In the offensiveness detection task, MiniGPT-v2 achieves the best performance after introducing
manually annotated metaphorical content. LLaVA-v1.5 shows a significant improvement under the MCT setting, primarily due
to its tendency to adopt non-offensive descriptions when analyzing metaphors, which helps correct a large number of
memes that were previously misclassified as offensive. Qwen-VL-Chat performs worse than the baseline in both MCT and MIA
settings. We observe that Qwen-VL-Chat tends to classify most memes as offensive, and this bias is further amplified
after metaphorical content is introduced. Overall, MIA improves their performance in offensiveness detection task.
In the other three tasks, all models perform better under the MIA setting compared to the baseline.
However, their performance under the MCT setting is relatively unstable. Our experiments reveal that VLMs primarily
focus on the visual content of memes when analyzing metaphors, failing to effectively incorporate textual information
for metaphorical reasoning. This introduces noise into the detection process and consequently affects the recognition
performance.
From the average scores of the overall results, we observe that manually annotated metaphorical content
can effectively enhance model performance in meme offensiveness detection. However, due to the poor performance of
Qwen-VL-Chat in the offensiveness detection task, the overall average improvement is relatively limited. Under the MCT
setting, we find that most models fail to accurately understand the metaphorical expressions embedded in memes,
resulting in incorrect metaphorical content that misleads the final prediction and degrades performance compared to the
baseline. This indicates that current models lack the capability to comprehend metaphorical expressions.

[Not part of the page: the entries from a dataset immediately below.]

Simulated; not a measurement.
{"formula": "AgGaTeS", "space_group": "Cc", "property": "surface energy and band edges", "of": {"face": "(2 0 -1)", "terminations": ["GaTe, with S at 0.22 Å beneath it as cut", "Ag, with S at 0.09 Å beneath it as cut"]}, "method": {"name": "r²SCAN+rVV10 on a slab", "program": "dft"}, "notes": ["The cut breaks 2.1 Ag–S (2.54 Å), 2.1 Ag–Te (2.78 Å), 2.1 Ga–S (2.30 Å) and 2.1 Ga–Te (2.61 Å) bonds per nm², for the two new faces together.", "The slab's two sides differ, so its energy and stress are their means, and any pair of numbers is in the order of the terminations.", "The slab is bare and stoichiometric. A learned potential (PET-OMat) chose its cut.", "The values leave out spin–orbit coupling.", "The remaining notes are on the crystal's structure and ground state.", "r²SCAN+rVV10 puts Cu's and Ag's filled d levels too high, so such a compound's gap is typically 0.6 to 1.1 eV too narrow, and can close."], "caution": "Some of these results are doubtful; see the notes after them.", "values": {"mean_surface_energy_J_per_m2": null, "ionisation_energy_eV": null, "electron_affinity_eV": null}, "structure": {"cell": {"a": 8.519, "b": 8.545, "c": 6.87, "beta": 125.84}, "sites": [["Ag", "4a", 0, 0.152, 0], ["Ga", "4a", 0.0377, 0.3894, 0.5004], ["Te", "4a", 0.1611, 0.1314, 0.7473], ["S", "4a", 0.1377, 0.3969, 0.253]], "relaxed_in": "r²SCAN+rVV10", "starting_structure": "a calculated one, made by putting other elements into a structure from the Materials Project or the Crystallography Open Database and relaxing it with the learned potential PET-OMat", "slab": {"atoms": 40, "thickness_A": 21.3, "surface_cell": {"a": 7.02, "b": 7.02, "gamma": 105.1}}}, "ground_state": {"method": "r²SCAN+rVV10", "program": "dft", "energy_above_hull_meV_per_atom": 27, "magnetic_order": "none"}, "notes_on_the_results": {"notes": ["As cut, the slab has an electric field inside, from a polar cut or from charge that passes between its sides, and it wasn't relaxed. Another termination of this face needn't have one. Such a field tilts a slab's levels, and makes its energy depend on its thickness. So its figures are unreliable, and none is given as a value."], "on_the_method": {"known_error": "None applies, since it gives no value."}}, "run_times": {"this_property": ["The learned potential PET-OMat, first guess at the structure, which DFT may not use (8 atoms): 8 s on 4 vCPUs (Intel Xeon).", "The learned potential PET-OMat, screening and relaxations of candidate slabs, 5 runs (at most 128 atoms): from 42 s (1 face) to 3.9 min (13 faces) on 16 vCPUs (Intel Xeon), summing to 7.8 min.", "r²SCAN+rVV10 relaxation in a fixed cell, 6 runs (cell with vacuum): from 28 s (24 atoms, 9 k-points, 5 steps) to 69 s (64 atoms, 3 k-points, 6 steps) on 16 vCPUs (AMD EPYC), summing to 4.5 min.", "r²SCAN+rVV10 single point, 9 runs: from 13 s (8 atoms, 54 k-points) to 72 s (24 atoms, 9 k-points, cell with vacuum) on 4 vCPUs (AMD EPYC), summing to 4.9 min.", "r²SCAN+rVV10 single point, 11 runs (cell with vacuum): from 16 s (40 atoms, 2 k-points) to 69 s (64 atoms, 8 k-points) on 16 vCPUs (AMD EPYC), summing to 6.1 min.", "r²SCAN+rVV10 single point with band energies, 3 runs (cell with vacuum): from 61 s (40 atoms, 9 k-points, bands at 20 k-points) to 3.0 min (64 atoms, 8 k-points, bands at 17 k-points) on 16 vCPUs (AMD EPYC), summing to 5.0 min.", "r²SCAN+rVV10 single point with band energies, 2 runs (8 atoms, bands at 1 k-point): 11 s (36 k-points) and 17 s (75 k-points) on 4 vCPUs (AMD EPYC).", "HSE06 single point with band energies (8 atoms, 75 k-points, bands at 4 k-points): 43 s on 16 vCPUs (AMD EPYC).", "HSE06 single point, 3 runs (cell with vacuum): from 5.3 min (24 atoms, 4 k-points) to 6.5 min (40 atoms, 2 k-points) on 16 vCPUs (AMD EPYC), summing to 17 min.", "Together these used 11 vCPU-hours.", "These runs were for 8 cuts of its faces together."]}}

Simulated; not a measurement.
{"formula": "Zr2TiNiPd3As4", "space_group": "Pm", "property": "Bader charges", "method": {"name": "r²SCAN, with Bader's analysis of the density", "program": "our DFT code", "known_error": "In our tests on over 100 crystals, our DFT code's and VASP's mean charges of an element differed by 0.01 e in the median, and by about 0.3 e at most, in perchlorates, where our DFT code's match a calculation with all the electrons."}, "notes": ["Sites are numbered by element in the order of the structure's list, and are given only where an element's atoms differ by 0.05 e or more.", "A Bader charge is not an oxidation state: in a salt it's usually smaller, and in an alloy it also counts how the atoms share the space.", "Our own script averages the atoms' charges, and gives any maximum of the density on a bond between two like atoms of a non-metal or metalloid to those atoms.", "Electrons between the atoms, as in an electride, count as an atom's unless the density has a maximum there."], "values": {"mean_charges_e": {"Zr": 1.69, "Ti": 1.46, "Ni": -0.12, "Pd": -0.5, "As": -0.8}, "charges_of_unlike_sites_e": {"Pd1": -0.37, "Pd2": -0.59, "Pd3": -0.55, "As1": -0.65, "As2": -0.8, "As3": -0.96, "As4": -0.81}, "mean_basin_volumes_Å3": {"Zr": 13.8, "Ti": 10.9, "Ni": 13.2, "Pd": 18.1, "As": 21.0}}, "structure": {"cell": {"a": 6.558, "b": 3.871, "c": 7.474, "beta": 90.55}, "sites": [["Zr", "1a", 0, 0, 0], ["Zr", "1b", 0.4424, 0.5, 0.5153], ["Ti", "1a", 0.5128, 0, 0.1356], ["Ni", "1a", 0.5979, 0, 0.77], ["Pd", "1a", 0.1085, 0, 0.3824], ["Pd", "1b", 0.3441, 0.5, 0.8863], ["Pd", "1b", 0.8111, 0.5, 0.2561], ["As", "1a", 0.2082, 0, 0.7001], ["As", "1a", 0.72, 0, 0.4588], ["As", "1b", 0.233, 0.5, 0.1977], ["As", "1b", 0.7271, 0.5, 0.9179]], "relaxed_in": "r²SCAN", "starting_structure": "a calculated one from the Open Quantum Materials Database"}, "ground_state": {"method": "r²SCAN", "program": "our DFT code", "energy_above_hull_meV_per_atom": 35, "magnetic_order": "none"}, "run_times": {"this_property": ["Our DFT code, r²SCAN single point with Bader charges (11 atoms, 480 k-points): 41 s on 16 vCPUs (Intel Xeon)."]}}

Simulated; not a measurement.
{"formula": "SrFeRhP2", "space_group": "I-4m2", "property": "magnetic moments under pressure", "method": {"name": "r²SCAN, from cells of slightly less and more volume with the shape and atoms relaxed, at 0 K", "program": "dft", "known_error": "In our tests of r²SCAN on three strongly magnetic metals, the net moment's fall with pressure was within 12% of the measured one in two of them, but three times too small in YFe₂, and in 29 crystals whose d ln m/d ln V was 1 or more, another meta-GGA found no magnetic order in half, and typically differed by a factor of two in the rest."}, "notes": ["The remaining notes are on the crystal's structure and ground state.", "r²SCAN puts the magnetic metals Cr, Fe and Co too low in energy beside many of their compounds, so one that has been made can seem unstable, most of all where that element is among its competing phases.", "r²SCAN can give a metal moments that are too large, or that the real one lacks, and can choose the wrong order."], "values": {"log_moment_slope_with_log_volume": 1.12, "hydrostatic_bulk_modulus_GPa": 73.1}, "structure": {"cell": {"a": 3.975, "c": 11.474}, "sites": [["Sr", "2a", 0, 0, 0], ["Fe", "2c", 0, 0.5, 0.25], ["Rh", "2d", 0, 0.5, 0.75], ["P", "4e", 0, 0, 0.3514]], "relaxed_in": "r²SCAN", "starting_structure": "a calculated one from the Open Quantum Materials Database"}, "ground_state": {"method": "r²SCAN", "program": "dft", "energy_above_hull_meV_per_atom": 45, "magnetic_order": "antiferromagnetic"}, "notes_on_the_results": {"notes": ["With 2% less and more volume (steps of 0.02 in ln V), and the shape and atoms relaxed, in the same magnetic order, the pressure changes by +1.51 and −1.41 GPa, which is a bulk modulus of 73.1 GPa. Each 1% of volume changes a by 0.22% and c by 0.56%.", "The integral of the spin density's size, which is 0.58 μB per atom, changes by −2.32% when squeezed and by +2.17% when stretched, so d ln m/d ln V is 1.12."]}, "run_times": {"this_property": ["r²SCAN relaxation in a fixed cell, 8 runs (10 atoms, 560 k-points, spin-polarised): from 15 s (2 steps) to 35 s (3 steps) on 16 vCPUs (AMD EPYC), summing to 3.6 min."]}}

We propose a novel metaphor benchmark and a metaphor-enriched offensive meme dataset, MetaOff-Meme. MetaOff-Meme
provides detailed metaphorical annotations and offensive labels for memes. It presents significant challenges to
existing VLMs, as they must accurately comprehend the underlying metaphorical information to correctly identify
offensive content in memes. Experimental results from SOTA VLMs reveal that these models still face limitations in meme
offensiveness detection. Our work introduces rich metaphorical information into offensive memes, paving a new path for
advancing meme offensiveness detection. We hope that our dataset, novel benchmarks, and research insights will serve as
valuable resources for researchers in related fields.